Way back I use to use aft, same thing just pour a bit down the carb with engine running, keep the rpms up and pour a but more, just used the cap from the bottle, smoked out my auto shop in high school, it was on a 360.
 
Seafoam

Works good on engines where carbon is building up around the piston rings.

#1 Process:
Add a pint of seafoam to your existing engine oil. Take the car out for a 30 minute run and warm it up. Then park the car for a week and let the seafoam work.

Fire up and warm up again, then change out oil and filter to your regular oil. Drain oil will be black from carbon.

#2 Process:

Pull spark plugs and put 1 ounce of seafoam in each cylinder. Let it sit for 2 weeks. Can have the oil drained with the drain plug out.

Use a catch pan to catch the black carbon that is dripping down the cylinder walls and out the oil pan drain plug.

What is coming out will look like black paint.

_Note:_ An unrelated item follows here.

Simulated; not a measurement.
{"formula": "Ca3CdON2", "space_group": "P4/mmm", "property": "orbital make-up of the electronic states", "method": {"name": "r²SCAN, with Löwdin's projections of the states", "program": "our DFT code", "known_error": "In our tests on 61 crystals, our DFT code and VASP agreed within 0.05 eV on a centre and 1 point on a share nine times in ten, but another choice of orbitals often changes a share by 10 to 60% of itself, and typically moves a centre by 0.1 eV, or by 0.3 for an early metal's d and 0.7 for a metal's p."}, "notes": ["Our DFT code projects the states on free atoms' orbitals, made orthogonal by Löwdin's method, and our own script averages over energy, so counts and shares are approximate.", "A shell's centre is the mean energy of the middle 80% of its filled states, over all its element's atoms, and its marks are the means around their 10% and 90% points. Its count includes its share of the bonds, so a formally empty shell has one too.", "What a shell has below the lowest energy that is counted, as in the 2s bands of N, O and F, is left out, so its count can be short.", "In our tests against measurement (in arXiv:1505.05245 and arXiv:2007.11150), r²SCAN put the d states of Zn and Cd 1.6 to 3.2 eV too high.", "Energies are from the valence-band top, and states are counted down to −12 eV, or −17 for Cd 4d. A shell may have gaps between its marks, so its centre is a mean and needn't be a level. Weight in a distant band can pull a mark far out, and the centre too.", "The shares of the highest filled and the lowest empty state are means over any states that are degenerate with them. Those within 0.3 eV can differ, since a flatter band nearby can outweigh that state.", "The empty d shell of Ca is projected on for the shares, and not for the counts.", "The d shell of Ca is wide enough to take in part of the neighbours' states, so its weight in the filled states can be too high."], "caution": "Some of these results are doubtful; see the notes after them.", "structure": {"cell": {"a": 3.526, "c": 9.059}, "sites": [["Ca", "1a", 0, 0, 0], ["Ca", "2h", 0.5, 0.5, 0.252], ["Cd", "1b", 0, 0, 0.5], ["O", "1c", 0.5, 0.5, 0], ["N", "2g", 0, 0, 0.2727]], "relaxed_in": "r²SCAN", "starting_structure": "a calculated one, made by putting other elements into a structure from the Materials Project or the Crystallography Open Database and relaxing it with the learned potential PET-OMat"}, "values": {"filled_shells": {"Cd 4d": {"electrons_per_atom": 9.9, "centre_eV": -9.11, "lower_mark_eV": -9.5, "upper_mark_eV": -8.7}, "O 2p": {"electrons_per_atom": 5.4, "centre_eV": -3.29, "lower_mark_eV": -3.9, "upper_mark_eV": -2.7}, "N 2p": {"electrons_per_atom": 4.7, "centre_eV": -1.72, "lower_mark_eV": -3.5, "upper_mark_eV": -0.7}}, "shares_within_0.3_eV_of_the_valence_band_top_percent": {"N 2p": 90, "Ca 3d": 5, "Cd 4d": 2, "the rest": 3}, "shares_within_0.3_eV_of_the_conduction_band_bottom_percent": {"Ca 3d": 38, "N 2p": 15, "the rest": 47}, "shares_of_the_highest_filled_state_percent": {"N 2p": 95, "Cd 4d": 2, "the rest": 3}, "shares_of_the_lowest_empty_state_percent": {"Ca 3d": 41, "N 2p": 13, "O 2p": 1, "the rest": 45}}, "ground_state": {"method": "r²SCAN", "program": "our DFT code", "energy_above_hull_meV_per_atom": 15, "magnetic_order": "none"}, "notes_on_the_results": {"notes": ["The rest of the states lies in shells that aren't named, such as most elements' outer s, or in no orbital, as between the atoms. At the conduction-band bottom it is so large that the named shells are a poor description. Most metals' empty p shells aren't projected on, so their neighbours' counts and shares take in part of that weight.", "The remaining notes are on the crystal's structure and ground state.", "In r²SCAN, a gap as narrow as this crystal's is often half the real one, or less."]}, "run_times": {"this_property": ["Our DFT code, r²SCAN single point with density of states, 2 runs (7 atoms, 256 k-points, 1,536-point k-mesh for the density of states): 37 to 38 s each on 4 vCPUs (Intel Xeon).", "Of these, the runs added for the analysis of the shells (methods run: r²SCAN) used 2.5 vCPU-minutes.", "Of these, the runs added for the analysis of the band edges (methods run: r²SCAN) used 2.5 vCPU-minutes.", "A calculation may also rest on runs that weren't added for it."]}}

Fresh oil and filter, take the car out and warm it up again.

Good to Go.

Helps to free up carboned up piston rings. Better compression and less oil consumption.

☆☆☆☆☆
 
I'm not concerned about sticky rings or oil consumption. Just trying to reduce compression ratio a bit to reduce compression chamber temp to hopefully help pass smog test. Having to have the vehicle sit for days/weeks isn't an option.
 
Seafoam works well as does Marvel's Mystery oil, Dexron ATF and water shouldn't be overlooked.
 
Run Race fuel for the smog test with methanol or nitro methane mixed if needed. Shuts the engine light off on my explorer every year. Run the car empty and put a gallon or two in. After smog test fill it with regular
 
I've always wondered about the effect of using different fuels vs what readings you would get on the sniffer. I know CNG burns real clean, but, what about some 100 octane race fuel, or, premium vs regular? I would think if you had a lower burning temp fuel, it would help on the Nox reading. Has anyone actually ran a test doing different fuels with the same engine?